Kinda funny. When I was looking for my current job I had an early (2019 or so) AI based system to manage my job hunt and I was struggling with "ghost jobs" and obvious fraudulent listings in New York's job bank. (e.g. they say it is a Java job in Syracuse and it is really a Cold Fusion job in Atlanta)

If my job search had gone on any longer I would have given myself (and my bot) a job to search and destroy those listings.

great news if this moves forward. while we at it lets ban ghosting applicants and make companies give a direct rejection email with a reason, it can be as simple as "not qualified" or "we found a better candidate, try again next time". waiting for answers that never come is always the worst part.

The policies around blanket ambiguity for rejections is to avoid any kind of messaging that could lead to potential legal retaliation. Frustrating, absolutely, but most employers just aren't willing to flirt with the risk.

Also a lot of companies don't want to close off the option. It is amazing how you occasionally hear back long afterwards after they fail to hire the applicants that they wanted more than you.

> or they might be legally obligated to post a job publicly, even if they’ve already identified the person they want to hire

Famous/obvious bug in the H1B process, but not sure how this legislation would address it. If they're legally obligated to post the role, won't they just say "we'll fill this job <whenever the H1B process says we can take this down>"?

NY State Senate Bill S8877: https://www.nysenate.gov/legislation/bills/2025/S8877

Related:

https://www.hrdive.com/news/new-york-passed-bill-aimed-at-ha...

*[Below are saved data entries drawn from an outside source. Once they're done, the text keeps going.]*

Computed values

1. orthorhombic SiC in Amm2, neutral V_C center (next to 4 Si), 48-atom host supercell: r²SCAN calculated widest band gap in the vicinity of the Fermi level 0.570 eV, calculated HOMO-LUMO gap 0.570 eV; vs experiment: undoped SiC (6H, P63mc): band gap 2.86 eV (300 K)
2. monoclinic ZnBeSe₂ in Cm: r2SCAN+D4 calculated widest band gap in the vicinity of the Fermi level 3.006 eV, calculated HOMO-LUMO gap 3.006 eV
3. tetragonal CoRb₅TeO₂ in P4/mmm, Ca_Rb center (10-fold site), site fraction 1/20: HSE06 (remark: doubtful) calculated widest band gap in the vicinity of the Fermi level 1.429 eV, net spin magnetization integrated over the cell 9 μB
4. palmierite-type V₂Ba₃O₈, Na_Ba center (6-fold site), site fraction 1/6: HSE06 calculated widest band gap in the vicinity of the Fermi level 4.644 eV, calculated HOMO-LUMO gap 0.000 eV, net spin magnetization integrated over the cell 1 μB, largest on-site spin moment 0.314 μB; vs experiment: undoped V2Ba3O8 (R-3m): band gap 3.57 eV (powder, UV-vis diffuse reflectance)
5. monoclinic Cd₆SSe₄Te in Cm, neutral V_Cd center (site 2 of 6), 36-atom host supercell: PBEsol calculated widest band gap in the vicinity of the Fermi level 0.599 eV, calculated HOMO-LUMO gap 0.000 eV
6. brownmillerite-type Al₂Ca₂O₅, Nb_Ca center, site fraction 1/8: HSE06 calculated widest band gap in the vicinity of the Fermi level 2.860 eV, calculated HOMO-LUMO gap 1.998 eV, net spin magnetization integrated over the cell 3 μB
7. α-cristobalite GeO₂, P_O center, site fraction 1/16: HSE06 calculated widest band gap in the vicinity of the Fermi level 2.729 eV, calculated HOMO-LUMO gap 2.729 eV, net spin magnetization integrated over the cell 1 μB, largest on-site spin moment 0.489 μB; vs experiment: undoped GeO2 (amorphous): optical gap 5.63 eV
8. monoclinic VSrSi₂O₇ in P2₁/m, Al_V center, site fraction 1/4: HSE06 (remark: doubtful) calculated widest band gap in the vicinity of the Fermi level 1.141 eV
9. chalcopyrite-type CuPN₂: r2SCAN+D3(BJ) calculated widest band gap in the vicinity of the Fermi level 2.124 eV, calculated HOMO-LUMO gap 2.124 eV
10. rhombohedral In₂Zn₂S₅ in R3m, P_S center (next to 1 Zn), site fraction 1/20: HISS calculated widest band gap in the vicinity of the Fermi level 1.192 eV, calculated HOMO-LUMO gap 0.000 eV, largest on-site spin moment 0.184 μB; vs experiment: undoped In2Zn2S5 (IIIa, R3m): band gap 2.5 eV (300 K, direct, E perpendicular to c, reflection)
11. monoclinic ordered Sn₀.₇₅Ge₀.₂₅Se in Pm, Bi_Se center (site 1 of 4), site fraction 1/16: mBEEF calculated widest band gap in the vicinity of the Fermi level 0.522 eV, calculated HOMO-LUMO gap 0.000 eV
12. SnGe2STe2 in Pm, Li substituting for Sn (next to 3 S and 3 Te), 1 in 4: HSE06 calculated widest band gap in the vicinity of the Fermi level 0.451 eV, calculated HOMO-LUMO gap 0.000 eV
Computed values

Formula, Symmetry, Case, Method, Result
VPd2, "Cmcm, No. 63", "u: 4.2, double counting: fixed, bands: pbesol, kelvin: 600", PBEsol+DMFT at 600 K with U = 4.2 eV and a fixed double counting, magnetic-ion contribution to the states at the poorer edge of the DMFT gap (0 if there is no gap or a wide band sets it) 0.00 %
Mn3NiSi, P213, (110) surface, r²SCAN, work function φ 4.25 eV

https://www.congress.gov/crs-product/IF12977

Seems like it could be easily circumvented by just continually pushing the “fill by” date back on a posting

I don't know that it counts as a circumvention, having a visible signal of that date continually being pushed back will be very useful.

Have to start somewhere. Update the law as bad actors operate. Observe, iterate, etc. Failure is not trying, or when you stop attempting to improve. Trying is table stakes.

"Show me the incentive and I'll show you the outcome." We are aligning incentives, with policy, to encourage desired outcomes.

You're presuming that this is something employers want to circumvent. As the article discusses, many of these postings are likely legitimate jobs which the employer does intend to fill, and they just don't do the work (which has minimal value to them) of ensuring that all the postings get taken down once they've filled it.